Re: [PATCH 1/2] block: avoid to hold q->limits_lock across APIs for atomic update queue limits

Nilay Shroff <nilay@xxxxxxxxxxxxx> · Thu, 19 Dec 2024 12:46:29 +0530

On 12/19/24 11:50, Christoph Hellwig wrote:
> On Wed, Dec 18, 2024 at 06:57:45AM -0800, Damien Le Moal wrote:
>>> Yeah agreed but I see sd_revalidate_disk() is probably the only exception 
>>> which allocates the blk-mq request. Can't we fix it? 
>>
>> If we change where limits_lock is taken now, we will again introduce races
>> between user config and discovery/revalidation, which is what
>> queue_limits_start_update() and queue_limits_commit_update() intended to fix in
>> the first place.
>>
>> So changing sd_revalidate_disk() is not the right approach.
> 
> Well, sd_revalidate_disk is a bit special in that it needs a command
> on the same queue to query the information.  So it needs to be able
> to issue commands without the queue frozen.  Freezing the queue inside
> the limits lock support that, sd just can't use the convenience helpers
> that lock and freeze.
> 
>> This is overly complicated ... As I suggested, I think that a simpler approach
>> is to call blk_mq_freeze_queue() and blk_mq_unfreeze_queue() inside
>> queue_limits_commit_update(). Doing so, no driver should need to directly call
>> freeze/unfreeze. But that would be a cleanup. Let's first fix the few instances
>> that have the update/freeze order wrong.

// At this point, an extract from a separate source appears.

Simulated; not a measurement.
{"reaction": "MoO2Cl2 + HCHO → Mo(HCOO)(OH)Cl2", "what": "[3+2] addition in the gas: the H–HCO bond of HCHO splits between two oxo ligands, which reduces the Mo.", "abbreviations": {"HCOO": "formate"}, "about": "One reaction of two uncharged molecules in the gas. The first is a precursor for atomic layer or chemical vapour deposition, a fragment of one or the product of its earlier exchanges, and the other a co-reactant, etchant, by-product or radical that it may meet. Such reactions run where doses overlap, and are only analogues of those on a surface. The reaction was listed by rule, so the same pair may react faster in another way, and its molecules may never have been made. Each is taken as a monomer, though some, such as BH3 and many of Al's, dimerise. Formulas show which atoms are joined, and no multiple bonds.", "method": {"program": "PySCF 2.15.1, in Gaussian basis sets with density fitting. Elements beyond Kr have scalar-relativistic core potentials, and lighter ones no relativity.", "search": "The learned potential OrbMol-v2 searched each molecule's shapes, conformers and spins. It sought the path from random guesses with the bonds half made, and by drawing the free molecules together, and followed each saddle down on both sides. Isomers of one complex are taken to interconvert freely.", "structures": "The lowest few forms of each molecule and the lowest path's saddles were relaxed in ωB97X-D3(BJ), in def2-TZVP with def2-SVP on C and H. So were that path's intermediates, and the reactants' complex and the deepest one where the potential binds them by over 34 kJ/mol, in one whole spin. That functional also gave the harmonic vibrations (by finite differences), the dipoles, the Hirshfeld charges and the Mayer bond orders.", "energies": "Single points on those structures in def2-TZVPD, with no counterpoise correction. ωB97M-V is the main method, and each molecule has the spin that is lowest in it. Open shells are unrestricted, and so is a singlet saddle or d complex where ωB97X-D3(BJ) finds that lower. Those states were tested for stability only in that functional, from which the others start. r²SCAN has no exact exchange, and usually puts barriers too low. Spin–orbit coupling is left out, but for the levels of free O, OH and halogen atoms, which are from separate first-order PBE0 runs in our DFT code.", "CCSD(T)": "On restricted Hartree–Fock orbitals with a frozen core, in def2-TZVPP, plus MP2's change on going to def2-QZVPP. It isn't extrapolated to a complete basis. Transition metals' outer s and p shells, and the d shells of Ga to Br and In to I, are correlated in these valence bases with no counterpoise correction, which overbinds their saddles and complexes (by 9 to 26 kJ/mol, or 16 to 39%, in three tests in MP2).", "thermal_terms": "Ideal gases at 1 bar, of rigid rotors with unscaled harmonic vibrations, each in one conformer. The entropy of modes under about 100 cm⁻¹ is damped by Grimme's formula. All the methods share these terms.", "rates": "Transition-state theory from the free reactants over each saddle, with Eckart's tunnelling. That is in series with their meeting, as hard spheres 5 Å across, and with the products' parting, by detailed balance with such a meeting (or for a single product, with its falling apart at kT/h). They're forward rates, in the limit of high pressure, with any complex in a steady state. An error of 10 kJ/mol changes one eightfold at 300 °C. The shared entropies' error can be tenfold too, and isn't in the spread."}, "known_errors": ["Against measurements on small molecules, ωB97M-V missed three of our five marks. Its reaction enthalpies are off by 7 kJ/mol on average (8%) in 27 cases with no transition metal, which passed, and by 20 (24%) in 14 with one, which missed. Its 16 rates of abstraction are off threefold on average, which passed. Its 12 other rates are off twentyfold, and their changes between like cases by 106%, which missed. The worst are its only two of transition metals: Ti(NMe2)4 with NH3 is ten million times too slow, for no known reason, and Fe(CO)4 with H2, which changes spin, 20,000 times too fast. Its 20 activation energies are off by 7 kJ/mol (42%), which missed. In that order CCSD(T), which lacks that Ti case, is off by 6%, 16%, elevenfold, eightfold and 21%. Four more cases have no calculated rate. Nearly all the rates are of silanes and germanes, and none is of Mo, W, Ru, Rh or Ir, nor of an exchange between centres, a silylation, an addition to an oxo or a transfer of O.", "In 47 random cases with a rate, most of them small, a separate search from other random starts gave one over ten times higher in 1 (2%), by 300,000 times, and over ten times lower in 2."], "molecules": {"MoO2Cl2": {"spin": "singlet", "charges_e": ["Mo +0.89"], "dipole_D": 1.02, "symmetry_number": 2}, "HCHO": {"spin": "singlet", "reacting_bonds": ["H–C 1.12 Å, order 0.94"], "dipole_D": 2.44, "symmetry_number": 2}, "Mo(HCOO)(OH)Cl2": {"spin": "triplet", "other_spins_over_it_kJ_mol": {"singlet, as one determinant that mixes spins (⟨S²⟩ is 1.00 in ωB97M-V), so the pure spin's gap can be twice this": {"ωB97M-V": 36.1, "PW6B95-D3(BJ)": 33.6, "PBE0-D3(BJ)": 36.9, "r²SCAN-D4": 43.1}}, "reacting_bonds": ["H–O 0.97 Å, order 0.94", "C–O 1.29 Å, order 1.26"], "charges_e": ["Mo +0.73", "C +0.20"], "dipole_D": 4.22, "symmetry_number": 1}}, "the_parted_bond_in_the_product": "H–C 3.48 Å, order 0.00", "reaction_enthalpy_at_298_K_kJ_mol": {"ωB97M-V": -68.9, "PW6B95-D3(BJ)": -49.8, "PBE0-D3(BJ)": -55.9, "r²SCAN-D4": -17.2, "CCSD(T)": -6.5, "range": "62.4 kJ/mol, 157% of their mean size", "signs": "agree"}, "of_which_zero_point_kJ_mol": 10.9, "reaction_entropy_at_298_K_J_mol_K": -140.2, "ωB97M-V_reaction_free_energy_at_1_bar_kJ_mol": {"100 °C": -16.2, "200 °C": -1.8, "300 °C": 12.3, "400 °C": 26.3}, "paths": [{"whole_spin": "singlet", "tries": 192, "path": "The lowest found. A lower one may exist.", "stages": [{"saddle_between": "the reactants' complex and an intermediate that of the reacting bonds has only the old H–C and the new C–O, by descents in DFT", "imaginary_mode_cm-1": "420i", "enthalpy_over_the_free_reactants_at_298_K_kJ_mol": {"ωB97M-V": 70.2, "PW6B95-D3(BJ)": 67.0, "PBE0-D3(BJ)": 60.8, "r²SCAN-D4": 48.9, "CCSD(T)": 72.9, "range": "24.0 kJ/mol, 38% of their mean size", "signs": "agree"}, "of_which_zero_point_kJ_mol": 8.7, "entropy_at_298_K_J_mol_K": -165.9, "parting": ["H–C 1.10 Å, order 0.93"], "forming": ["H–O 2.25 Å, order 0.00", "C–O 3.15 Å, order 0.00"], "other_bonds_between_the_two": ["Mo–O 2.14 Å, order 0.54", "O–C 1.86 Å, order 0.37"], "charge_on_the_first_reactants_atoms_e": -0.04, "structure_Å": "Mo 0.00 0.00 0.00; Cl 2.08 0.80 0.30; Cl -0.72 1.07 1.88; O 0.32 -1.68 -0.35; O -0.48 0.75 -1.39; C -1.50 -2.02 -0.31; H -1.63 -2.13 -1.40; H -1.42 -2.96 0.27; O -1.89 -0.95 0.28"}, {"saddle_between": "an intermediate that of the reacting bonds has only the old H–C and the new C–O and the product, by descents in DFT", "imaginary_mode_cm-1": "1693i", "enthalpy_over_the_free_reactants_at_298_K_kJ_mol": {"ωB97M-V": 202.4, "PW6B95-D3(BJ)": 185.7, "PBE0-D3(BJ)": 176.2, "r²SCAN-D4": 165.8, "CCSD(T)": 196.0, "range": "36.6 kJ/mol, 20% of their mean size", "signs": "agree"}, "of_which_zero_point_kJ_mol": 3.6, "entropy_at_298_K_J_mol_K": -187.2, "parting": ["H–C 1.46 Å, order 0.49"], "forming": ["H–O 1.33 Å, order 0.43", "C–O 1.33 Å, order 1.05"], "other_bonds_between_the_two": ["Mo–C 2.37 Å, order 0.20", "Mo–O 1.98 Å, order 0.87"], "charge_on_the_first_reactants_atoms_e": 0.0, "structure_Å": "Mo 0.00 0.00 0.00; Cl 0.37 0.86 2.03; Cl -2.01 0.62 -0.74; O 1.26 0.38 -1.12; O 1.23 -1.48 0.48; C 1.06 -1.99 -0.73; H 1.45 -2.99 -0.98; H 1.70 -0.85 -1.38; O -0.16 -1.62 -1.13"}], "lowest_complexes_found": [{"what": "the reactants' complex", "enthalpy_over_the_free_reactants_at_298_K_kJ_mol": {"ωB97M-V": -33.3, "PW6B95-D3(BJ)": -30.0, "PBE0-D3(BJ)": -28.9, "r²SCAN-D4": -32.4, "range": "4.4 kJ/mol, 14% of their mean size", "signs": "agree"}, "entropy_at_298_K_J_mol_K": -144.9, "parting": ["H–C 1.11 Å, order 0.93"], "forming": ["H–O 2.44 Å, order 0.00", "C–O 4.99 Å, order 0.00"], "other_bonds_between_the_two": ["Mo–O 2.56 Å, order 0.19"], "charge_on_the_first_reactants_atoms_e": -0.14}, {"what": "an intermediate that of the reacting bonds has only the old H–C and the new C–O", "enthalpy_over_the_free_reactants_at_298_K_kJ_mol": {"ωB97M-V": 10.7, "PW6B95-D3(BJ)": 3.6, "PBE0-D3(BJ)": -8.5, "r²SCAN-D4": -14.0, "range": "24.7 kJ/mol, 268% of their mean size", "signs": "differ"}, "entropy_at_298_K_J_mol_K": -168.2, "parting": ["H–C 1.10 Å, order 0.93"], "forming": ["H–O 3.80 Å, order 0.00", "C–O 1.42 Å, order 0.86"], "other_bonds_between_the_two": ["Mo–O 1.95 Å, order 0.92"], "charge_on_the_first_reactants_atoms_e": 0.09}]}, {"whole_spin": "triplet", "tries": 192, "path": "The lowest found. A lower one may exist.", "stages": [{"saddle_between": "the reactants' complex and an intermediate that of the reacting bonds has only the old H–C and the new C–O, by descents in DFT", "imaginary_mode_cm-1": "359i", "enthalpy_over_the_free_reactants_at_298_K_kJ_mol": {"ωB97M-V": 231.8, "PW6B95-D3(BJ)": 234.9, "PBE0-D3(BJ)": 232.0, "r²SCAN-D4": 236.6, "CCSD(T)": 263.8, "range": "32.0 kJ/mol, 13% of their mean size", "signs": "agree"}, "of_which_zero_point_kJ_mol": 4.6, "entropy_at_298_K_J_mol_K": -145.6, "parting": ["H–C 1.10 Å, order 0.93"], "forming": ["H–O 2.96 Å, order 0.00", "C–O 2.01 Å, order 0.28"], "other_bonds_between_the_two": ["Mo–O 2.18 Å, order 0.38"], "charge_on_the_first_reactants_atoms_e": -0.17, "spin_on_them": 1.81, "structure_Å": "Mo 0.00 0.00 0.00; Cl -1.38 0.62 1.69; Cl -1.60 -0.75 -1.42; O 0.71 1.39 -0.50; O 1.04 -1.01 1.35; C 2.42 -1.40 -0.05; H 2.92 -2.34 0.25; H 2.95 -0.45 0.11; O 1.40 -1.47 -0.79"}, {"saddle_between": "an intermediate that of the reacting bonds has only the old H–C and the new C–O and the product, by descents in DFT", "imaginary_mode_cm-1": "2122i", "enthalpy_over_the_free_reactants_at_298_K_kJ_mol": {"ωB97M-V": 236.1, "PW6B95-D3(BJ)": 224.7, "PBE0-D3(BJ)": 204.2, "r²SCAN-D4": 210.4, "CCSD(T)": 276.2, "range": "72.0 kJ/mol, 31% of their mean size", "signs": "agree"}, "of_which_zero_point_kJ_mol": -6.6, "entropy_at_298_K_J_mol_K": -147.7, "parting": ["H–C 1.33 Å, order 0.53"], "forming": ["H–O 1.38 Å, order 0.30", "C–O 1.42 Å, order 0.83"], "charge_on_the_first_reactants_atoms_e": -0.1, "spin_on_them": 1.27, "structure_Å": "Mo 0.00 0.00 0.00; Cl -1.63 1.27 0.89; Cl -0.42 -0.89 -2.02; O 1.52 1.05 -0.13; O 0.90 -1.01 1.07; C 2.75 0.51 0.34; H 3.24 -0.11 -0.44; H 2.16 -0.45 1.04; O 3.46 1.19 1.12"}]}], "rates": {"whole_spin": "singlet", "°C": [100, 200, 300, 400], "log10_rate_constant_cm3_per_molecule_and_s": {"ωB97M-V": [-43.2, -37.7, -33.9, -31.2], "PW6B95-D3(BJ)": [-40.9, -35.9, -32.4, -29.9], "PBE0-D3(BJ)": [-39.6, -34.9, -31.6, -29.2], "r²SCAN-D4": [-38.2, -33.7, -30.6, -28.3], "CCSD(T)": [-42.3, -37.0, -33.4, -30.7], "range": [5.0, 4.0, 3.3, 2.9]}, "ωB97M-V_log10_chance_per_collision": [-33.8, -28.4, -24.7, -21.9], "ωB97M-V_limited_at_300_°C_by": "a saddle", "ωB97M-V_tunnelling_factor_at_the_highest_saddle": [22.0, 4.2, 2.4, 1.8]}, "doubts": ["A single product has to lose its energy in collisions, so at a reactor's low pressure the rate can be far lower, or the product may fall apart in another way.", "Some of these results are doubtful; see the notes after them."], "notes_on_the_results": {"doubts": ["The rate is the singlet path's, which the products in their lowest spins can reach only by a change of spin. That crossing wasn't calculated, and can make it far slower."]}, "run_times": ["search over shapes, conformers and spins, with the learned potential OrbMol-v2, 3 runs (4 to 9 atoms): 11 to 65 s each on 4 vCPUs (AMD EPYC).", "ωB97X-D3(BJ) relaxations and vibrations, and single points in four functionals, in PySCF (5 atoms): 182 s on 8 vCPUs (Intel Xeon).", "ωB97X-D3(BJ) relaxations and vibrations, and single points in four functionals, in PySCF (4 atoms): 22 s on 4 vCPUs (AMD EPYC).", "ωB97X-D3(BJ) relaxations and vibrations, and single points in four functionals, in PySCF (9 atoms): 2,382 s on 16 vCPUs (Intel Xeon).", "search for a reaction's path, with the learned potential OrbMol-v2, 4 runs (9 atoms): 174 to 282 s each on 16 vCPUs (AMD EPYC, Intel Xeon).", "ωB97X-D3(BJ) saddle search and vibrations, and single points in four functionals, in PySCF, 4 runs (9 atoms): 1,489 to 4,874 s each on 8 vCPUs (AMD EPYC).", "ωB97X-D3(BJ) relaxation of a complex, its vibrations, and single points in four functionals, in PySCF, 2 runs (9 atoms): 724 to 756 s each on 8 vCPUs (AMD EPYC).", "CCSD(T) in a triple-zeta basis, and MP2 in that and a quadruple-zeta one, in PySCF, 2 runs (9 atoms): 1,477 to 2,246 s each on 16 vCPUs (AMD EPYC, Intel Xeon).", "CCSD(T) in a triple-zeta basis, and MP2 in that and a quadruple-zeta one, in PySCF, 3 runs (9 atoms): 2,977 to 6,616 s each on 32 vCPUs (AMD EPYC, Intel Xeon).", "CCSD(T) in a triple-zeta basis, and MP2 in that and a quadruple-zeta one, in PySCF (5 atoms): 304 s on 8 vCPUs (AMD EPYC).", "CCSD(T) in a triple-zeta basis, and MP2 in that and a quadruple-zeta one, in PySCF (4 atoms): 10 s on 4 vCPUs (AMD EPYC)."]}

As mentioned, the pattern simply needs
> 
> Yes, the queue only needs to be frozen for the actual update,
> which would remove the need for the locking.  The big question for both
> variants is if we can get rid of all the callers that have the queue
> already frozen and then start an update.
> 
Yes agreed that in most cases we only needs the queue to be frozen while 
committing the update, however we do have few call sites (in nvme driver)
where I see we freeze queue before actually starting update. And looking 
at those call sites it seems that we probably do require freezing the 
queue. One example from NVMe driver,

nvme_update_ns_info_block()
{
    ...
    ...

    blk_mq_freeze_queue(ns->disk->queue);
    ns->head->lba_shift = id->lbaf[lbaf].ds;
    ns->head->nuse = le64_to_cpu(id->nuse);
    capacity = nvme_lba_to_sect(ns->head, le64_to_cpu(id->nsze));

    lim = queue_limits_start_update(ns->disk->queue);
    ...
    ...
    queue_limits_commit_update();
    ...
    set_capacity_and_notify(ns->disk, capacity);
    ...
    set_disk_ro(ns->disk, nvme_ns_is_readonly(ns, info));
    set_bit(NVME_NS_READY, &ns->flags);
    blk_mq_unfreeze_queue(ns->disk->queue);
    ...
}

So looking at the above example, I earlier proposed  freezing the queue 
in queue_limits_start_update() and then unfreezing the queue in 
queue_limits_commit_update(). In the above code then we could replace 
blk_mq_freeze_queue() with queue_limits_start_update() and 
blk_mq_unfreeze_queue() with queue_limits_commit_update() and get rid 
of the original call sites of start/commit update APIs. Having said 
that, I am open for any other better suggestions and one of the suggestion 
is from Damien about calling blk_mq_freeze_queue() and blk_mq_unfreeze_queue() 
inside queue_limits_commit_update(). But then I wonder how would we fix the 
call sites as shown above with this approach.

Thanks,
--Nilay